Aim of the exercise ::
Use the article on the IMF and World Bank meetings in Marrakech to answer these questions.
1. Roughly how much damage did the earthquake in Morocco cause?
2. What have both institutions recently said they plan to give Africa?
3. Which office does Nadia Fettah hold?

Extract provided ::
- - -

IMF and World Bank pledge Africa focus at first meetings on the continent in 50 years

Aisha and her cat Farra who were displaced by the earthquake rest on Saturday inside their tent in Moulay Ibrahim, outside Marrakech. (AP Photo/Mosa'ab Elshamy)

MARRAKECH, Morocco — In the shadow of a deadly earthquake in Morocco that caused nearly $12 billion in damage, the world’s most powerful economic policymakers said they would focus on Africa as they work to grow and stabilizing the global economy during times of war, inequality and climate change.

The International Monetary Fund and World Bank are holding their annual meetings in Africa for the first time in 50 years as they face a growing chorus of criticism that poorer nations are underrepresented at the two institutions. Both have recently said they plan to give Africa additional seats on their executive boards. The conference theme was clear Monday during the gathering in Marrakech, although definitive details had yet to be discussed.


“We’re here, Africa,” IMF Managing Director Kristalina Georgieva said on a panel with African entrepreneurs.

Often lenders of last resort, the IMF and the World Bank use billions in loans and assistance to buoy struggling economies and encourage countries operating in deficit to implement reforms they say promote stability and growth.

But critics — including officials from throughout Africa — have said policies that deny economies access to credit and loans in the absence of balanced budgets often require governments to make impossible choices, including tax reform or making cuts to subsidies for food or energy.

Though the policies often intend to prevent countries from defaulting, keeping up with high interest loans in Africa means less money for critical needs, youth and infrastructure, said Nadia Fettah, Morocco’s economy and finance minister.

- - -

Source information ::
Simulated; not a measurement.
{"formula": "CoPd2Se4", "space_group": "Imma", "property": "magnetic ground state among collinear orders", "method": {"name": "r²SCAN", "program": "dft", "known_error": "On metals of V to Ni other than oxides and halides in our tests, it told rightly whether a magnet has a net moment or is an antiferromagnet in 82 of 96, made strong magnets' net moments 14% too large on average, and gave moments to 13 of 22 that have no magnetic order. Its competing phases and elements may have used any of our builds. Put on one zero, their energies agreed within 0.13 meV per atom in nine of ten, but about one magnetic run in fifty ended in another state."}, "values": {"magnetic_order": "none", "kind_of_order_is_decided_in_this_method": true, "net_moment_μB_per_formula_unit": 0.0}, "structure": {"cell": {"a": 7.151, "b": 7.417, "c": 10.291}, "sites": [["Co", "4c", 0.25, 0.25, 0.25], ["Pd", "4a", 0, 0, 0], ["Pd", "4e", 0, 0.25, 0.6304], ["Se", "8h", 0, 0.0351, 0.2445], ["Se", "8i", 0.2347, 0.25, 0.0193]], "relaxed_in": "r²SCAN", "starting_structure": "a calculated one from the Alexandria database"}, "ground_state": {"method": "r²SCAN", "program": "dft", "energy_above_hull_meV_per_atom": 20}, "notes_on_the_results": {"notes": ["No lower state came from starting with parallel or opposed spins."]}}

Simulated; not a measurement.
{"formula": "K4CaZn3F12", "space_group": "Im-3m", "property": "effective masses", "method": {"name": "r²SCAN without spin–orbit coupling or phonons, as the bare bands' conductivity masses, averaged over each edge's carriers at 300 K", "program": "The DFT code and BoltzTraP2 26.3.1", "known_error": "In our tests against HSE06 with spin–orbit coupling, r²SCAN's mean masses were 8% off for the electrons of 12 semiconductors and 13% off for the holes of nine, which were mostly too light."}, "notes": ["The distance to the next band is the least at one k-point, among the states within 0.1 eV of the edge.", "The calculated cell is nearly 4 copies of a smaller one. That folds the bands, so the next band can be the same one, brought from another wavevector.", "The remaining notes are on the crystal's structure and ground state.", "The gap of a halide in r²SCAN is typically 25 to 35% too narrow, by our tests."], "values": {"electron_mass_mₑ": 0.53, "electron_density_of_states_mass_mₑ": 0.53, "effective_density_of_conduction_states_at_300_K_per_cm3": 9.7e+18, "distance_to_the_next_conduction_band_eV": 3.08, "hole_mass_mₑ": 1.5, "hole_density_of_states_mass_mₑ": 1.4, "effective_density_of_valence_states_at_300_K_per_cm3": 4.1e+19, "distance_to_the_next_valence_band_eV": 0.34}, "structure": {"cell": {"a": 8.274}, "sites": [["K", "8c", 0.25, 0.25, 0.25], ["Ca", "2a", 0, 0, 0], ["Zn", "6b", 0, 0.5, 0.5], ["F", "12d", 0.25, 0, 0.5], ["F", "12e", 0.2629, 0, 0]], "relaxed_in": "r²SCAN", "starting_structure": "a calculated one from the Alexandria database"}, "ground_state": {"method": "r²SCAN", "program": "dft", "energy_above_hull_meV_per_atom": 17, "magnetic_order": "none"}, "run_times": {"this_property": ["r²SCAN single point with band energies, 2 runs (20 atoms, 32 k-points): 16 s (bands at 16 k-points) and 25 s (bands at 22 k-points) on 4 vCPUs (Intel Xeon).", "r²SCAN single point with band energies, 3 runs (20 atoms, 32 k-points): from 11 s to 39 s (both of those: bands at 320 k-points) on 16 vCPUs, summing to 73 s.", "BoltzTraP2, band interpolation and Boltzmann transport (20 atoms, 3 bands, 87 irreducible k-points): 3 s on 4 vCPUs (Intel Xeon).", "Together these used 22 vCPU-minutes."]}}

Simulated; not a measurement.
{"formula": "Ag2As2Se5", "space_group": "C2/m", "property": "Bader charges", "method": {"name": "r²SCAN+rVV10, with Bader's analysis of the density", "program": "our DFT code", "known_error": "In our tests on over 100 crystals, our DFT code's and VASP's mean charges of an element differed by 0.01 e in the median, and by about 0.3 e at most, in perchlorates, where our DFT code's match a calculation with all the electrons."}, "notes": ["Sites are numbered by element in the order of the structure's list, and are given only where an element's atoms differ by 0.05 e or more.", "A Bader charge is not an oxidation state: in a salt it's usually smaller, and in an alloy it also counts how the atoms share the space.", "Our own script averages the atoms' charges, and gives any maximum of the density on a bond between two like atoms of a non-metal or metalloid to those atoms.", "Electrons between the atoms, as in an electride, count as an atom's unless the density has a maximum there."], "structure": {"cell": {"a": 19.225, "b": 3.589, "c": 6.806, "beta": 102.89}, "sites": [["Ag", "4i", 0.4047, 0, 0.0417], ["As", "4i", 0.1025, 0, 0.5066], ["Se", "2a", 0, 0, 0], ["Se", "4i", 0.1745, 0, 0.8437], ["Se", "4i", 0.3319, 0, 0.6194]], "relaxed_in": "r²SCAN+rVV10", "starting_structure": "a calculated one from the Alexandria database"}, "values": {"mean_charges_e": {"Ag": 0.39, "As": 0.53, "Se": -0.37}, "charges_of_unlike_sites_e": {"Se1": -0.51, "Se2": -0.34, "Se3": -0.32}, "mean_basin_volumes_Å3": {"Ag": 19.8, "As": 24.5, "Se": 28.1}}, "ground_state": {"method": "r²SCAN+rVV10", "program": "our DFT code", "energy_above_hull_meV_per_atom": 96, "magnetic_order": "none"}, "run_times": {"this_property": ["Our DFT code, r²SCAN+rVV10 single point with Bader charges (9 atoms, 392 k-points): 17 s on 16 vCPUs (AMD EPYC)."]}}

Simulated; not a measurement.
{"formula": "FeTeSe", "space_group": "Pmn2_1", "property": "magnetic ground state among collinear orders", "method": {"name": "r²SCAN", "program": "dft", "known_error": "On metals of V to Ni other than oxides and halides in our tests, it told rightly whether a magnet has a net moment or is an antiferromagnet in 82 of 96, made strong magnets' net moments 14% too large on average, and gave moments to 13 of 22 that have no magnetic order. Its competing phases and elements may have used any of our builds. Put on one zero, their energies agreed within 0.13 meV per atom in nine of ten, but about one magnetic run in fifty ended in another state."}, "notes": ["The moments are spins alone, and a site's is that within a sphere whose radius is about 0.4 of its atom's shortest bond.", "The values with spin–orbit coupling rest on a further run, with no atom moved and the spins started along c. All the others leave it out.", "Plain r²SCAN's moments in the antiferromagnetic metals that we tested were about right where the measured ones are large, but 1 to 2 μB too high where those are about 2 μB or less. Plain r²SCAN also gives moments, small or large, to many metals that have no magnetic order.", "Without a U, r²SCAN can turn an insulating sulfide or selenide with moments into a metal, as r²SCAN did GaV₄S₈ in our tests, though most such metals had no gap in HSE06 either."], "caution": "Some of these results are doubtful; see the notes after them.", "values": {"magnetic_order": "antiferromagnetic", "kind_of_order_is_decided_in_this_method": true, "net_moment_μB_per_formula_unit": 0.0, "site_moments_μB": {"Fe": [3.17, -3.17]}, "with_spin_orbit": {"sizes_of_spin_moments_μB": {"Fe": 3.17}}, "without_it_on_the_same_k_points": {"sizes_of_spin_moments_μB": {"Fe": 3.17}}, "list_of_orders": [{"order": "the ground state's order (spins opposed in none of the Fe–Fe pairs at 3.89 Å, all at 4.47 Å, all at 4.76 Å and none at 5.38 Å)", "energy_meV_per_magnetic_atom": -162}, {"order": "spins opposed in none of the Fe–Fe pairs at 3.89 Å, all at 4.47 Å, none at 4.76 Å and none at 5.38 Å", "energy_meV_per_magnetic_atom": -96}, {"order": "spins opposed in none of the Fe–Fe pairs at 3.89 Å, none at 4.47 Å, all at 4.76 Å and none at 5.38 Å", "energy_meV_per_magnetic_atom": -70}, {"order": "spins opposed in all of the Fe–Fe pairs at 3.89 Å, half at 4.47 Å, half at 4.76 Å and none at 5.38 Å", "energy_meV_per_magnetic_atom": -59}, {"order": "parallel spins", "energy_meV_per_magnetic_atom": 0}]}, "structure": {"cell": {"a": 3.887, "b": 6.415, "c": 5.379}, "sites": [["Fe", "2a", 0, 0.2335, 0], ["Te", "2a", 0, 0.6256, 0.1841], ["Se", "2a", 0, 0.8793, 0.7942]], "relaxed_in": "r²SCAN", "starting_structure": "a calculated one from the Open Quantum Materials Database"}, "ground_state": {"method": "r²SCAN", "program": "dft", "energy_above_hull_meV_per_atom": 111}, "notes_on_the_results": {"notes": ["By their coarse meshes of k-points, the list's energies can be several meV off.", "Spins are parallel out to 3.89 Å, and opposed in all of the Fe–Fe pairs at 4.47 Å and in all at 4.76 Å. The spins form alternating (010) layers, 3.0 to 3.4 Å apart.", "This is the lowest state found from 14 collinear starts. The list's distances and energies, per Fe, are from rougher runs with fewer k-points, on one structure close to the final one. With the two compared states relaxed and with the full k-points, this state lies 18.5 meV per Fe below the state without moments. The list leaves out further states, from −56 up."]}}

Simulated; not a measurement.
{"formula": "K3Cd2SbO6", "space_group": "C2/m", "property": "self-trapping of a carrier as a small polaron", "of": {"carrier": "electron"}, "method": {"name": "r²SCAN supercell at one k-point, searched from several distortions in PBEsol, with the carrier's self-interaction avoided by taking its energy from an orbital of the distorted, neutral cell and its forces from a run with a twentieth of it, and corrected for the cell's size", "program": "VASP 6.6.1, with our DFT code for the permittivities, and pydefect 0.10.1 for the correction", "known_error": "In 34 cases in oxides and halides, of which only three were free holes, it agreed with measurement on whether a carrier traps itself."}, "notes": ["A starting distortion around a single atom was calculated for K, Sb and Cd, and for no other element.", "Only a few of the crystal's bonds and sites were distorted, so a trap elsewhere isn't ruled out.", "The values leave out spin–orbit coupling.", "The remaining notes are on the crystal's structure and ground state.", "The gap of an oxide of Zn, Cd, In or tetravalent Sn in r²SCAN is often half the real one."], "values": {"trapping_energy_eV": 0.0}, "structure": {"cell": {"a": 5.797, "b": 10.029, "c": 6.353, "beta": 107.64}, "sites": [["K", "2a", 0, 0, 0], ["K", "4g", 0, 0.324, 0], ["Cd", "4h", 0, 0.1659, 0.5], ["Sb", "2d", 0, 0.5, 0.5], ["O", "4i", 0.2735, 0, 0.6895], ["O", "8j", 0.2084, 0.3542, 0.6859]], "relaxed_in": "r²SCAN", "starting_structure": "a calculated one from the Alexandria database"}, "ground_state": {"method": "r²SCAN", "program": "our DFT code", "energy_above_hull_meV_per_atom": 0, "magnetic_order": "none"}, "notes_on_the_results": {"notes": ["The supercell has 60 atoms, and its images lie 9.8 Å apart. In that cell, at one mean-value k-point, away from Γ, VASP relaxed five starting distortions with PBEsol, and then with r²SCAN the lowest that stayed localised and the likeliest that didn't. In r²SCAN, at that k-point, the undistorted cell's lowest empty orbital is 41% on O, 27% on K, 21% on Cd and 11% on Sb, counting only what lies within spheres about the atoms, which would miss much of it if it is s-like.", "No self-trapped electron was found. Held on a single Sb (one with 6 O neighbours), it costs 0.53 eV more than a free electron at the conduction-band bottom, and is on the verge of spreading out. So the trapping energy is given as 0. A large polaron, wider than the cell, isn't ruled out."]}, "run_times": {"this_property": ["Our DFT code, r²SCAN single point (12 atoms, 60 k-points): 20 s on 4 vCPUs (Intel Xeon Platinum 8259CL).", "Our DFT code, r²SCAN DFPT Γ-point phonons, permittivity and Born charges with their ground state (12 atoms, 100 k-points, further k-points of its own for the field's response): 39 s on 16 vCPUs (Intel Xeon).", "pydefect, finite-size charge corrections, 3 runs: 2 to 4 s each on 4 vCPUs (AMD EPYC), summing to 9 s."]}}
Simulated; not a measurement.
{"formula": "Rh2S3", "space_group": "R-3", "property": "electric field gradients and quadrupole couplings", "method": {"name": "r²SCAN", "program": "dft", "known_error": "In our tests on 74 crystals, 83 quadrupole couplings of various elements lay typically 10% from the measured ones, and within 25% four times in five, though small ones can be far off."}, "notes": ["The gradients are for atoms at rest. Vzz is the tensor's principal value of largest size. A coupling is the size of eQVzz/h, for the isotope's tabulated quadrupole moment Q (Stone, IAEA, INDC(NDS)-0833, 2021). A site's number counts its element's sites in the structure's order."], "caution": "The crystal's structure or ground state is in some doubt; see the notes after the results.", "structure": {"cell": {"a": 6.055, "c": 16.416}, "sites": [["Rh", "3a", 0, 0, 0], ["Rh", "3b", 0, 0, 0.5], ["Rh", "6c", 0, 0, 0.1819], ["S", "18f", 0.0127, 0.3138, 0.0921]], "relaxed_in": "r²SCAN", "starting_structure": "a calculated one from the Alexandria database"}, "values": {"sites": {"Rh1": {"Vzz_1e21_V_per_m2": -4.59, "asymmetry": 0.0}, "Rh2": {"Vzz_1e21_V_per_m2": 3.9, "asymmetry": 0.0}, "Rh3": {"Vzz_1e21_V_per_m2": 2.75, "asymmetry": 0.0}, "S": {"Vzz_1e21_V_per_m2": 5.01, "asymmetry": 0.09, "Vzz_axis": "towards a neighbouring Rh", "isotope": "33S", "quadrupole_coupling_size_MHz": 8.41, "highest_NQR_line_MHz": 4.21}}}, "ground_state": {"method": "r²SCAN", "program": "dft", "energy_above_hull_meV_per_atom": 72, "magnetic_order": "none"}, "notes_on_the_results": {"notes": ["Among the atoms of S, Vzz lies along 3 different directions.", "By Löwdin's projections, S's p orbital along the axis of Vzz holds 1.40 electrons, and the two across it 1.51 each on average. These counts move charge from anions to cations, so they compare only between sites with like neighbours, and to about 0.03 electron. In our tests an imbalance of under 0.2 electron followed the gradient poorly.", "The remaining notes are on the crystal's structure and ground state.", "The crystal lies 72 meV per atom above another structure of this formula, a measured one (COD 9007492) in space group Pbcn.", "In r²SCAN, a gap as narrow as this crystal's is often half the real one, or less."]}, "run_times": {"this_property": ["r²SCAN single point with electric field gradients (10 atoms, 6×6×6 k-mesh): 20 s on 4 vCPUs (Intel Xeon).", "r²SCAN single point (10 atoms, 6×6×6 k-mesh): 26 s on 4 vCPUs (Intel Xeon).", "Together these used 3.1 vCPU-minutes."]}}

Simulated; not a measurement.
{"formula": "Zr2Te", "space_group": "Pnma", "property": "surface energy and work function", "of": {"face": "(1 0 0)", "termination": "Te, with Zr at 0.31 Å and Zr at 1.62 Å beneath it as cut"}, "method": {"name": "r²SCAN on a slab", "program": "dft", "known_error": "In our r²SCAN tests, work functions were 0.2 eV too low on average and up to 0.7 (37 faces of 16 crystals), and five elements' mean surface energies within 21% of measurement; compounds' are untested."}, "notes": ["The surface stress is rough: in our test on one face of a metal, it went from 0.8 to 1.9 N/m with the mesh and the thickness.", "The cut breaks 19.3 Zr–Te (2.93 to 3.14 Å) and 9.7 Zr–Zr (3.72 Å) bonds per nm², for the two new faces together.", "The slab is bare and stoichiometric. A learned potential (PET-OMat) chose its cut and starting positions, from which r²SCAN relaxed it. A reconstruction may have been missed, and no other thickness was tried.", "The values leave out spin–orbit coupling."], "values": {"surface_energy_J_per_m2": 0.97, "work_function_eV": 3.79, "tensile_surface_stress_averaged_over_directions_N_per_m": 0.4, "outer_atoms_move_out_from_slab_middle_A": {"Te": 0.04}}, "structure": {"cell": {"a": 20.027, "b": 3.863, "c": 10.722}, "sites": [["Zr", "4c", 0.0154, 0.25, 0.1089], ["Zr", "4c", 0.1043, 0.25, 0.8533], ["Zr", "4c", 0.1586, 0.25, 0.5425], ["Zr", "4c", 0.276, 0.25, 0.2487], ["Zr", "4c", 0.3545, 0.25, 0.5788], ["Zr", "4c", 0.4673, 0.25, 0.8891], ["Te", "4c", 0.1306, 0.25, 0.2808], ["Te", "4c", 0.2395, 0.25, 0.9636], ["Te", "4c", 0.4271, 0.25, 0.1617]], "relaxed_in": "r²SCAN", "starting_structure": "a calculated one from the Materials Project", "slab": {"atoms": 36, "thickness_A": 20.0, "surface_cell": {"a": 3.86, "b": 10.72, "gamma": 90.0}}}, "ground_state": {"method": "r²SCAN", "program": "dft", "energy_above_hull_meV_per_atom": 1, "magnetic_order": "none"}, "run_times": {"this_property": ["The learned potential PET-OMat, first guess at the structure, which DFT may not use (36 atoms): 10 s on 4 vCPUs (AMD EPYC).", "The learned potential PET-OMat, screening and relaxations of candidate slabs, 4 runs: from 45 s (at most 112 atoms, 1 face) to 5.9 min (at most 112 atoms, 12 faces) on 16 vCPUs (AMD EPYC), summing to 10 min.", "r²SCAN relaxation in a fixed cell, 5 runs (cell with vacuum): from 83 s (36 atoms, 40 k-points, 5 steps) to 3.8 min (72 atoms, 20 k-points, 7 steps) on 16 vCPUs (AMD EPYC), summing to 12 min.", "r²SCAN single point, 8 runs: from 68 s (36 atoms, 42 k-points, cell with vacuum) to 2.5 min (72 atoms, 42 k-points, cell with vacuum) on 16 vCPUs (AMD EPYC), summing to 12 min.", "Together these used 9.2 vCPU-hours.", "These runs were for 5 cuts of its faces together."]}}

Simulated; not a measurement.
{"formula": "MgBi3", "space_group": "Imm2", "property": "Bader charges", "method": {"name": "r²SCAN+rVV10, with Bader's analysis of the density", "program": "our DFT code", "known_error": "In our tests on over 100 crystals, our DFT code's and VASP's mean charges of an element differed by 0.01 e in the median, and by about 0.3 e at most, in perchlorates, where our DFT code's match a calculation with all the electrons."}, "notes": ["Sites are numbered by element in the order of the structure's list, and are given only where an element's atoms differ by 0.05 e or more.", "A Bader charge is not an oxidation state: in a salt it's usually smaller, and in an alloy it also counts how the atoms share the space.", "Our own script averages the atoms' charges, and gives any maximum of the density on a bond between two like atoms of a non-metal or metalloid to those atoms.", "Electrons between the atoms, as in an electride, count as an atom's unless the density has a maximum there.", "The values leave out spin–orbit coupling."], "structure": {"cell": {"a": 3.353, "b": 12.262, "c": 5.842}, "sites": [["Mg", "2a", 0, 0, 0], ["Bi", "2b", 0, 0.5, 0.0507], ["Bi", "4d", 0, 0.3076, 0.6921]], "relaxed_in": "r²SCAN+rVV10", "starting_structure": "a calculated one from the Alexandria database"}, "values": {"mean_charges_e": {"Mg": 1.48, "Bi": -0.49}, "charges_of_unlike_sites_e": {"Bi1": -0.53, "Bi2": -0.48}, "mean_basin_volumes_Å3": {"Mg": 8.2, "Bi": 37.3}}, "ground_state": {"method": "r²SCAN+rVV10", "program": "our DFT code", "energy_above_hull_meV_per_atom": 146, "magnetic_order": "none"}, "run_times": {"this_property": ["Our DFT code, r²SCAN+rVV10 single point with Bader charges (4 atoms, 1,728 k-points): 23 s on 16 vCPUs (Intel Xeon)."]}}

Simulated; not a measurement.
{"formula": "Sr2AgZn2", "space_group": "C2/m", "property": "electric field gradients and quadrupole couplings", "method": {"name": "r²SCAN", "program": "dft", "known_error": "In our tests on 74 crystals, 83 quadrupole couplings of various elements lay typically 10% from the measured ones, and within 25% four times in five, though small ones can be far off."}, "notes": ["The gradients are for atoms at rest. Vzz is the tensor's principal value of largest size. A coupling is the size of eQVzz/h, for the isotope's tabulated quadrupole moment Q (Stone, IAEA, INDC(NDS)-0833, 2021). A site's number counts its element's sites in the structure's order."], "caution": "Some of these results are doubtful; see the notes after them.", "structure": {"cell": {"a": 11.64, "b": 4.573, "c": 11.858, "beta": 117.19}, "sites": [["Sr", "4i", 0.0951, 0, 0.3909], ["Sr", "4i", 0.3001, 0, 0.8519], ["Ag", "4i", 0.4197, 0, 0.1759], ["Zn", "4i", 0.0442, 0, 0.9195], ["Zn", "4i", 0.3913, 0, 0.3901]], "relaxed_in": "r²SCAN", "starting_structure": "a calculated one from the Alexandria database"}, "values": {"sites": {"Sr1": {"Vzz_1e21_V_per_m2": 2.23, "asymmetry": 0.54, "isotope": "87Sr", "quadrupole_coupling_size_MHz": 16.5, "highest_NQR_line_MHz": 2.68}, "Sr2": {"Vzz_1e21_V_per_m2": -2.27, "asymmetry": 0.97, "isotope": "87Sr", "quadrupole_coupling_size_MHz": 16.8, "highest_NQR_line_MHz": 2.57}, "Ag": {"Vzz_1e21_V_per_m2": 8.2, "asymmetry": 0.04}, "Zn1": {"Vzz_1e21_V_per_m2": 5.53, "asymmetry": 0.25, "Vzz_axis": "at 89° to its shortest bond (to Zn)", "isotope": "67Zn", "quadrupole_coupling_size_MHz": 16.3, "highest_NQR_line_MHz": 4.83}, "Zn2": {"Vzz_1e21_V_per_m2": -3.87, "asymmetry": 0.7, "Vzz_axis": "at 37° to its shortest bond (to Zn)", "isotope": "67Zn", "quadrupole_coupling_size_MHz": 11.4, "highest_NQR_line_MHz": 3.17}}}, "ground_state": {"method": "r²SCAN", "program": "dft", "energy_above_hull_meV_per_atom": 27, "magnetic_order": "none"}, "notes_on_the_results": {"notes": ["At Sr1, Sr2 and Ag, a coarser mesh of k-points may change the gradient by up to a quarter, or by 0.04 × 10²¹ V/m² where it is small.", "Where the asymmetry is near 1, Vzz's sign and axis say little."]}, "run_times": {"this_property": ["r²SCAN single point with electric field gradients, 2 runs (10 atoms): 28 s (800 k-points) and 56 s (1,512 k-points) on 16 vCPUs (AMD EPYC)."]}}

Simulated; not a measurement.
{"formula": "KGdP4O12", "space_group": "P2_1", "property": "Bader charges", "method": {"name": "r²SCAN, with Bader's analysis of the density", "program": "our DFT code", "known_error": "In our tests on over 100 crystals, our DFT code's and VASP's mean charges of an element differed by 0.01 e in the median, and by about 0.3 e at most, in perchlorates, where our DFT code's match a calculation with all the electrons."}, "notes": ["Sites are numbered by element in the order of the structure's list, and are given only where an element's atoms differ by 0.05 e or more.", "A Bader charge is not an oxidation state: in a salt it's usually smaller, and in an alloy it also counts how the atoms share the space.", "Our own script averages the atoms' charges, and gives any maximum of the density on a bond between two like atoms of a non-metal or metalloid to those atoms.", "The remaining notes are on the crystal's structure and ground state.", "The gap in r²SCAN is typically 20 to 30% too narrow, by our tests.", "r²SCAN can choose the wrong magnetic order, or give one to a crystal that really has none."], "caution": "The crystal's structure or ground state is in some doubt; see the notes after the results.", "structure": {"cell": {"a": 7.262, "b": 8.377, "c": 7.925, "beta": 91.75}, "sites": [["K", "2a", 0.2321, -0.0005, 0.28], ["Gd", "2a", 0.2637, 0.3146, 0.7572], ["P", "2a", 0.0644, 0.9388, 0.9033], ["P", "2a", 0.1174, 0.5673, 0.3995], ["P", "2a", 0.4, 0.7332, 0.9003], ["P", "2a", 0.4989, 0.4642, 0.3803], ["O", "2a", 0.0299, 0.7219, 0.3519], ["O", "2a", 0.038, 0.4286, 0.278], ["O", "2a", 0.0714, 0.41, 0.9628], ["O", "2a", 0.1101, 0.5106, 0.5768], ["O", "2a", 0.1818, 0.0831, 0.9272], ["O", "2a", 0.188, 0.7823, 0.8847], ["O", "2a", 0.3261, 0.5774, 0.3431], ["O", "2a", 0.3325, 0.0656, 0.6141], ["O", "2a", 0.4147, 0.5715, 0.8252], ["O", "2a", 0.4669, 0.3634, 0.5316], ["O", "2a", 0.4701, 0.7625, 0.0763], ["O", "2a", 0.4908, 0.3575, 0.2141]], "relaxed_in": "r²SCAN", "starting_structure": "a calculated one from the Materials Project"}, "values": {"mean_charges_e": {"K": 0.89, "Gd": 2.37, "P": 3.88, "O": -1.57}, "charges_of_unlike_sites_e": {"O1": -1.54, "O2": -1.61, "O3": -1.54, "O4": -1.54, "O5": -1.54, "O6": -1.61, "O7": -1.61, "O8": -1.55, "O9": -1.55, "O10": -1.55, "O11": -1.54, "O12": -1.62}, "mean_basin_volumes_Å3": {"K": 19.9, "Gd": 14.1, "P": 2.9, "O": 16.2}}, "ground_state": {"method": "r²SCAN", "program": "our DFT code", "energy_above_hull_meV_per_atom": 0, "magnetic_order": "ferromagnetic", "kind_of_order_is_decided_in_this_method": false}, "notes_on_the_results": {"notes": ["The remaining notes are on the crystal's structure and ground state.", "The magnetic order is undecided, since the lowest states are too close to rank with confidence."]}, "run_times": {"this_property": ["Our DFT code, r²SCAN single point with Bader charges (36 atoms, 96 k-points, spin-polarised): 2.9 min on 16 vCPUs (AMD EPYC)."]}}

- - -

Response below ::
1. Nearly $12 billion.
2. Additional seats on their executive boards.
3. Morocco's economy and finance minister.